Of course, there are no standards for loudspeaker measurements, just a few conventions for recording perhaps an aggregate of amplitude responses or an occasional modulus of impedance. Hell, there aren't even standards for listening to loudspeakers. Which is why I'm here. You see, I don't really want to design speakers for a living, I'd rather review them. Reviewing, instead of doing, offers distinct advantages: no startup costs, troublesome engineering decisions, vexatious production problems, or withering exposure to the consumer's frequent disappointment in one's best efforts. A reviewer need only possess a good stick, a hungry ear, and a forum for his most considered opinions. However, my manufacturing experiences have led me to compose a list of criteria for reviewing loudspeakers. Don't ask me about amplifiers, I haven't a clue how to build good ones and sure as heck cannot describe differences between them in less than Wretched Subjectivist terms (a W.S. being, of course, an individual who hears differences where none should exist, in the opinion of the Wretched Objectivists who populate mainstream audio criticism).

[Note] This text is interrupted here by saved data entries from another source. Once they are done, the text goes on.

Properties predicted by machine learning for possibly hypothetical materials (not first-principles results).

At the ML-r2SCAN+rVV10 level, C10H22N2O4Zn (C2/c, No. 15) shows a CBM effective mass of 2.9 mₑ.
According to ML-r2SCAN+rVV10, a Li(110) coating on Sc2Si2O7(110) (remark: this method failed a lab check) has a separation work of 1.00 J m⁻².
At the ML-r2SCAN+U level, the (310) surface of Ba5P2OSe (Cmc21) shows a surface formation energy of 0.50 J m⁻².
According to ML-r²SCAN, CsGeTaS5 (P-1) has a compression modulus of 17.0 GPa.
According to ML-r²SCAN, Ir2Pd (Immm) has a plasma frequency ω_p of 7.29 eV.
At the ML-HSE06+SOC level, ZnTe/In0.4375Ga0.5625As on GaAs(001) (remark: this method failed a lab check) shows a ΔE_c (second layer relative to the first layer) of -0.99 eV.
At the ML-r²SCAN level, Gd3Sc5O12 (Ia-3d) (at 300 K) shows a κ_L (isotopically pure) of 2.34 W m⁻¹ K⁻¹.
According to ML-r2SCAN+rVV10, AlH2SI3 (P21, No. 4) has a formation energy of -0.53 eV atom⁻¹.
According to ML-r2SCAN+rVV10 with HSE06 band edges, I4/mmm NbGa3(001) on Cmc21 Sr2Nb2O7(010) (remark: this method failed a lab check) has a φ_Bn of -0.05 eV.
According to ML-r²SCAN, Ti2CoP (P21/m, No. 11) has an estimated energy band gap of 0.00 eV.
According to ML-r2SCAN+rVV10 on a learned potential's paths, As vacancy hopping in diarsenic triselenide (R-3m, No. 166) (ion charge: 3, path: the easiest) has a migration energy barrier of 0.90 eV.
At the ML-r2SCAN+rVV10 level, a neutral O vacancy in C24H23NO5S (P1) (O-rich) shows a formation enthalpy of 1.83 eV.
At the ML-r²SCAN level, V2Cu19Br14O15 (P-1) shows a m_h* of 6.6 mₑ.
According to ML-r²SCAN, Rh7Ga (Fm-3m, No. 225) has a plasma frequency ω_p of 7.13 eV.
According to ML-r²SCAN, ScGaCu3As3Pb3 (P4/nmm, No. 129) has an estimated energy band gap of 0.00 eV.
According to ML-r²SCAN, CuMo/a-ZrO2 (remark: a learned potential made the glass; this method failed a lab check) has a Φ_m,eff of 4.00 eV.
According to ML-r²SCAN, ordered Hf0.5Ti0.5O2(010) (Cmmm, No. 65) has a surface formation energy of 0.92 J m⁻².
According to ML-HSE06, Pd3YTe2 (P63/mmc) has an estimated energy band gap of 0.00 eV.
According to ML-r²SCAN, Ti4C2H (Fd-3m, No. 227) has a formation energy of -0.75 eV atom⁻¹.
According to ML-HSE06, Zn2WO5 (C2/c, No. 15) has a clamped-ion dielectric permittivity ε(∞) of 4.49.
According to ML-r²SCAN, amorphous Y51Bi49 oxynitride with 52% N (remark: a learned potential made the glass) has a zero-frequency dielectric constant of 24.5.
At the ML-r2SCAN+U level, aluminum orthoniobate (Pc, No. 7) shows a compression modulus of 181 GPa.
At the ML-r2SCAN with HSE06's shift level, amorphous Hf19Sn18Ge7Te56 (remark: a learned potential made the glass; this method failed a lab check) shows an estimated Tauc optical gap of 0.87 eV.
At the ML-r²SCAN level, Rb3Sc3Ti6Co6Sn4 (Cmc21, No. 36) shows a plasma frequency ω_p of 1.55 eV.
According to ML-r²SCAN, Na3Al2InTe6 (C2/m, No. 12) has a CBM effective mass of 0.43 mₑ.
At the ML model of a dielectric-dependent hybrid+SOC level, the interface of β-Al0.5Ga1.5O3 with β-Al1.25In0.5Ga0.25O3 grown on β-Ga2O3(010) (remark: this method failed a lab check) shows a ΔE_v (first layer relative to the second layer) of 0.22 eV.
At the ML-RPBE level, Ti2Co2Sn9Ir5(101) (Pmm2, No. 25) shows a ΔE_H (RPBE) of -0.53 eV.
At the ML-r2SCAN+rVV10 level, an Al(001) coating on baddeleyite-structured ZrO2(111) (remark: this method failed a lab check) shows a separation work of 1.01 J m⁻².
At the ML-HSE06 level, SrLaN2 (C2/m, No. 12) shows an estimated energy band gap of 0.63 eV.
According to ML-r2SCAN+rVV10, Pb2O3(10-1) [P21/c]/ZnIn2Se4(001) [I-4], lattice match 2 (remark: this method failed a lab check) has an ideal work of separation (W_sep) of 0.94 J m⁻².
At the ML-r²SCAN level, a-Si0.42Ta0.41Y0.17OxNy (N/(N+O) = 0.4) (remark: a learned potential made the glass) shows a formation energy of -2.25 eV atom⁻¹.
At the ML model of the study of a defect (r2SCAN, against HSE06's band edges) level, interstitial H in BeMoN2 (P63/mmc) (remark: further charges may be stable) shows a defect formation energy E_f (E_F at midgap, most favorable chemical potentials) of 3.20 eV.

# Predictions of a model fitted to DFT (not simulated directly)

Crystal & Space group & Case & Method & Remark & Result \\
\hline
K3NbPo3 & C2/c & interstitial Al & an ML model of the study of a defect (r2SCAN+rVV10, against HSE06's band edges) & further charges may be stable & defect's formation energy in mid-gap, under the growth that favours it 2.32 eV \\
Rb4MgU3N8 & R-3m & - & ML-r²SCAN & - & formation energy -1.01 eV per atom \\
KRbSiF6 & C2221, no. 20 & - & ML-r²SCAN & - & hole mass 22.2 m_e \\
CuLaCa2 & P4mm, no. 99 & point defect Vac_{Cu}^{×}, in the copper-rich limit & ML-r²SCAN & - & formation energy 0.50 eV \\
Cu4NiYb(110) slab & F-43m, no. 216 & - & ML-GGA-PBEsol & - & work function 3.94 eV \\
RuCu2Zr4O7 & C2/m, no. 12 & - & ML-r2SCAN+rVV10 & - & estimated band gap 0.00 eV \\
BiPd5Mg2 & P-1, no. 2 & - & ML-r²SCAN & - & estimated band gap 0.00 eV \\
Al0.6875Ga0.3125N/In0.25Al0.75N on AlN(0001) & - & - & ML-HSE06 + spin-orbit coupling & this method failed a lab check & electron barrier from the first layer into the second -0.93 eV \\
Mo6Ga31 & P-1 & - & ML-r²SCAN & - & shear modulus 57 GPa \\
Ba3PtZrSe2S4 & P21/c & K on Ba's site & an ML model of the study of a defect (r2SCAN, against HSE06's band edges, with one trapped carrier's self-interaction removed) & further charges may be stable & defect's formation energy in mid-gap, under the growth that favours it 0.01 eV \\
yttrium monotelluride & Cmcm, no. 63 & - & ML-r²SCAN & - & estimated band gap 0.00 eV \\
Ti6Bi7AcO24 & P1, no. 1 & - & ML-r²SCAN & - & estimated band gap 2.81 eV \\
C3H10CdCl3N & Pnma, no. 62 & - & ML-r2SCAN+rVV10 & - & formation energy -0.51 eV per atom \\
In2SbP & P-4m2, no. 115 & interstitial indium diffusion, ion charge: 3, path: the easiest & ML-HSE06 on a learned potential's paths & - & migration barrier 0.61 eV \\
CaCO3·H2O & Cmcm, no. 63 & - & ML-r²SCAN & - & static dielectric constant 6.18 \\
SiI2 & P63/m & interstitial H & an ML model of the study of a defect (r2SCAN+rVV10, against HSE06's band edges) & further charges may be stable & defect's formation energy in mid-gap, under the growth that favours it 1.57 eV \\
glassy 88.7SiO2–8.2MgO–3.1Y2O3 (mol%) & - & - & ML-r²SCAN & a learned potential made the glass & formation energy -2.95 eV/atom \\
cubic germanium (111) with a trigonal magnesium chloride (0001) overlayer, coincidence cell 3 & - & - & ML-r2SCAN+rVV10 & this method failed a lab check & work of separation 0.23 J/m² \\
trigonal silicon nitride (10-10) with a cubic rubidium iodide (100) overlayer & - & - & ML-r2SCAN+rVV10 & this method failed a lab check & work of separation 0.86 J/m² \\
glassy Si0.76Ta0.17Ti0.07O1.064N0.68 & - & - & ML-HSE & a learned potential made the glass & estimated gap with tail states 3.13 eV \\
crystalline WZr/a-ZrO2 & - & - & ML-r²SCAN & a learned potential made the glass; this method failed a lab check & effective work function 3.65 eV \\
TiCoLa2S5 & Pnnm, no. 58 & - & ML-HSE & - & electronic permittivity 9.1 \\
Ga4BiLi7O12 & P-1, no. 2 & - & ML-r2SCAN+rVV10 & - & mean electron effective mass 0.62 electron masses \\
TcCoBa2O6 & P3, no. 143 & - & ML-r2SCAN+U & without LO-TO splitting & highest zone-center phonon frequency 737 cm⁻¹ \\
CrZnNaF6 & P-31c, no. 163 & - & ML-r2SCAN+U & - & hole mass 30.7 m_e \\
Al3CsSb2Te2(112) slab & I-4m2, no. 119 & from the bulk band edges & ML-r2SCAN+rVV10 & - & ionization potential 4.82 eV \\
AgPd2Po4 & Fd-3m & - & ML-r²SCAN & - & plasma frequency 3.57 eV \\
Pd3Ta/a-HfO2 & - & - & ML-r²SCAN & a learned potential made the glass; this method failed a lab check & effective work function 4.31 eV \\
dicalcium germanide(10-11) slab & P-62m, no. 189 & - & ML-r²SCAN & - & surface energy 0.78 J/m² \\
CuGd3SiS7 & P63, no. 173 & at T = 300 K & ML-r2SCAN+rVV10 & - & isotopically pure lattice thermal conductivity 2.56 W/(m K) \\
glassy 36.5Al2O3–22.2Sc2O3–27SiO2–14.3TiO2 (mol%) & - & - & ML-HSE & a learned potential made the glass & estimated gap with tail states 4.71 eV \\
glassy Si62Hf38 & - & - & ML-r²SCAN & a learned potential made the glass; the modulus is about 15% above a fully relaxed glass's & Young's modulus 137 GPa \\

Over the past several years I have had occasion to visit the abodes of nearly a dozen audio critics, persons whose bylines grace the gentle journal you now behold, as well as other "undergrounds" of good repute. I bet you'd like to know how these fellows hear! I'll tell you: on the occasions I have shared critical auditions with reviewers whose evaluation of said gear later appeared in print, I can reveal that, invariably, these gentlemen described what they, and I, heard on that occasion with accurate perception and in clear detail.

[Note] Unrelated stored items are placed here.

Estimates, from a fitted model

# ML-estimated band gap [eV]; ML-estimated average atomic volume [Å³/atom]
MgOSSr, 4.21 18.4
Ce0.9La0.1Br3 (P63/m), 3.82 31
KAl₀.₀₉Te₁.₉₁O₆, 1.70 14.6
In₂SeTe₂, 1.12 34
molybdenum tungsten sulfide Mo₀.₀₅W₀.₉₅S₂, 2.08 17.7
calcium lanthanum hydride CaLa₂H₈, 2.53 12.0
Sr2FeTe2AsO10, 2.74 14.8
Rb₀.₁₆Tl₁.₈₄In₂SeS₃, 2.22 27
TeBS₉P₃ (P6₃), 2.40 24
ytterbium zinc sulfide Yb₂ZnS₄, 2.57 23
terbium silver oxide TbAgO₂, 3.43 16.7
C₂H₂N₃CrF₅, 3.40 12.2
AsGdO10PbV2, 2.82 13.8
Cd₃Cu₂(BrO₂)₂, 1.75 16.6
GaSb₀.₁₆As₀.₈₄, 1.01 24
CsSiHO₃, 6.81 15.9
Sn0.9Y0.1O2, 4.09 12.0
Ag2HgSeI2, 2.08 32
rubidium zirconium bromide Rb₂ZrBr₆, 3.41 34
Ti₀.₉₉Te₀.₀₁O₂, 3.17 10.7
SrAlSi₄O₁₀, 7.55 13.5
silver oxide Ag₂O₅, 1.45 12.6
calcium tungsten molybdenum oxide CaW₀.₉₆Mo₀.₀₄O₄, 4.65 13.0
RbCe3MnAs2O13, 2.43 15.0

Estimates, from a fitted model

Columns: ML-estimated static dielectric constant; ML-estimated characteristic Debye temperature [kelvin]
Al2Se5O13 | 9 350
KMnZn3Cl9 | 6.2 190
NaMgTiNb3O11 | 29 510
EuCoO3 | 20 440
Ti0.25Zr0.25Hf0.25Si0.0075Ge0.2425O2 | 23 490
As2MgO6 (C2/m) | 9 590
CaW0.88Mo0.12O4 | 11 340
Nd3InS6 (Pnnm) | 22 290
Ba1.9Sr0.1TbNbCe0.018O6.036 | 41 420
Sm2Ge2S2O5 | 12 360
PrTaS4 | 23 270
Co0.53Ni0.47O | 11 530
SnH2 | 10 190
Ag3BiS3 | 31 130
Mn(TeO4)2 | 15 520
Li3SmAs2 | 21 360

Wherein lies the rub. To illustrate, I submit for your attention the three amplitude-response curves in fig.1.


Speaker A sounds pretty rough. With discontinuities in the lower treble, a rising top, and sharp notches here and there, Speaker A could fairly be described as an earstrain. Speaker B, on the other hand, sounds distinctly dull, with relatively smooth, restricted output of excessively warm character. Now Speaker C is a champ. The reviewer of this system enjoys hump-free bass, uncolored midrange, an extended, clear, but unfatiguing treble, and says so.

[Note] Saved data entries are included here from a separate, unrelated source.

Q: What does ML-r2SCAN give for Sb$_{3}$Pb on an a-ZrO$_{2}$ substrate (remark: a learned potential made the glass)?
A: The work of adhesion W$_{ad}$ for rigid separation is 0.24 J/m2.

Task: estimate the ML-r2SCAN result for crystalline Ti3MoN4 on amorphous HfSiO4 (remark: a learned potential made the glass).
Answer: work of adhesion W$_{ad}$ for rigid separation 1.04 J/m2

Task: estimate the ML-r2SCAN result for Mg$_{3}$W on an a-SiO$_{2}$ substrate (remark: a learned potential made the glass).
Answer: work of adhesion W$_{ad}$ for rigid separation 1.26 J/m2

Task: estimate the ML-r2SCAN result for MnTa on an a-HfO$_{2}$ substrate (remark: a learned potential made the glass).
Answer: work of adhesion W$_{ad}$ for rigid separation 3.28 J/m2

Q: What does ML-r2SCAN give for Be$_{3}$Cd on an a-ZrO$_{2}$ substrate (remark: a learned potential made the glass)?
A: The work of adhesion W$_{ad}$ for rigid separation is 2.72 J/m2.

Task: estimate the ML-r2SCAN result for LuSn on an a-Al$_{2}$O$_{3}$ substrate (remark: a learned potential made the glass).
Answer: work of adhesion W$_{ad}$ for rigid separation 2.14 J/m2

Task: estimate the ML-r2SCAN result for crystalline Be on an a-ZrO$_{2}$ substrate (remark: a learned potential made the glass).
Answer: work of adhesion W$_{ad}$ for rigid separation 2.25 J/m2

Q: What does ML-r2SCAN give for CaMn on an a-HfO$_{2}$ substrate, with 4.5 interfacial O atoms per nm² (remark: a learned potential made the glass)?
A: The work of adhesion W$_{ad}$ for rigid separation is 3.03 J/m2.

Task: estimate the ML-r2SCAN result for BaPt on an a-ZrO$_{2}$ substrate, with 4.5 interfacial O atoms per nm² (remark: a learned potential made the glass).
Answer: work of adhesion W$_{ad}$ for rigid separation 2.70 J/m2

Task: estimate the ML-r2SCAN result for Ru$_{3}$Ir on an a-HfO$_{2}$ substrate (remark: a learned potential made the glass).
Answer: work of adhesion W$_{ad}$ for rigid separation 2.07 J/m2

Task: estimate the ML-r2SCAN result for largely disordered HfLu on an a-Al$_{2}$O$_{3}$ substrate (remark: a learned potential made the glass).
Answer: work of adhesion W$_{ad}$ for rigid separation 4.72 J/m2

Task: estimate the ML-r2SCAN result for In$_{3}$Sn on an a-Al$_{2}$O$_{3}$ substrate, with 2 interfacial O atoms per nm² (remark: a learned potential made the glass).
Answer: work of adhesion W$_{ad}$ for rigid separation 1.50 J/m2

Task: estimate the ML-r2SCAN result for Sr$_{3}$Ga on an a-Al$_{2}$O$_{3}$ substrate (remark: a learned potential made the glass).
Answer: work of adhesion W$_{ad}$ for rigid separation 2.46 J/m2

Task: estimate the ML-r2SCAN result for WZr on amorphous ZrO2 with 4.5 O/nm² between them (remark: a learned potential made the glass).
Answer: work of adhesion W$_{ad}$ for rigid separation 3.85 J/m2

Task: estimate the ML-r2SCAN result for GaRu on amorphous HfO2 (remark: a learned potential made the glass).
Answer: work of adhesion W$_{ad}$ for rigid separation 1.10 J/m2

Task: estimate the ML-r2SCAN result for Pd$_{3}$Ta on an a-HfSiO$_{4}$ substrate (remark: a learned potential made the glass).
Answer: work of adhesion W$_{ad}$ for rigid separation 0.84 J/m2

Of course, all three curves were made with the same measurement techniques on the same speaker system; only the environments differed. This revelation is no surprise to any experienced audio journalist; the curves mirror those taken by the estimable Harry F. Olson over 35 years ago. So, as I am to take up the reviewer's task, I would make life easier, and more repeatable ("If you can't repeat it, it ain't physics"), by adhering to the following guidelines:

1) Listen in a good environment. The best, most helpful listening environment known to me is the full live-end/dead-end treatment where the speaker end is as acoustically dead as possible, covers perhaps the first third of the room, then gives way to a very reflective live end equipped with diffusors and virtually no absorptive components. This means damping walls, floors, and ceiling with 3" to 4" of linearly absorptive material such as Sonex. In a pinch, a heavy rug will do for floor damping, but elsewhere, make it thick, and make it dead! And no furniture or equipment racks between, behind, beside, or close in front of the speakers---all this stuff goes in the live end. Among reviewers of my acquaintance, Audio's longtime Associate Editors Bert Whyte and Barney Pisha [both now deceased.---Ed.] share the prize for best listening room. Bert's was one of the first residential LEDE rooms in the country (constructed in 1980), a good 25'-long rectangular space on a concrete slab (concrete on mother earth is best for floors; anything less rigid becomes a sounding board for the music). Barney's listening room, much smaller than the pictures published recently in Audio would suggest, is a calibrated LEDE environment complete with elaborate diffusors in the live end. Worst reviewing environment in my experience belongs to a regular contributor to that other big-circulation underground, whose room forces one to place speakers in front of a stone fireplace, complete with brass poker/shovel set singing sympathetic accompaniment to the high notes. Ugh.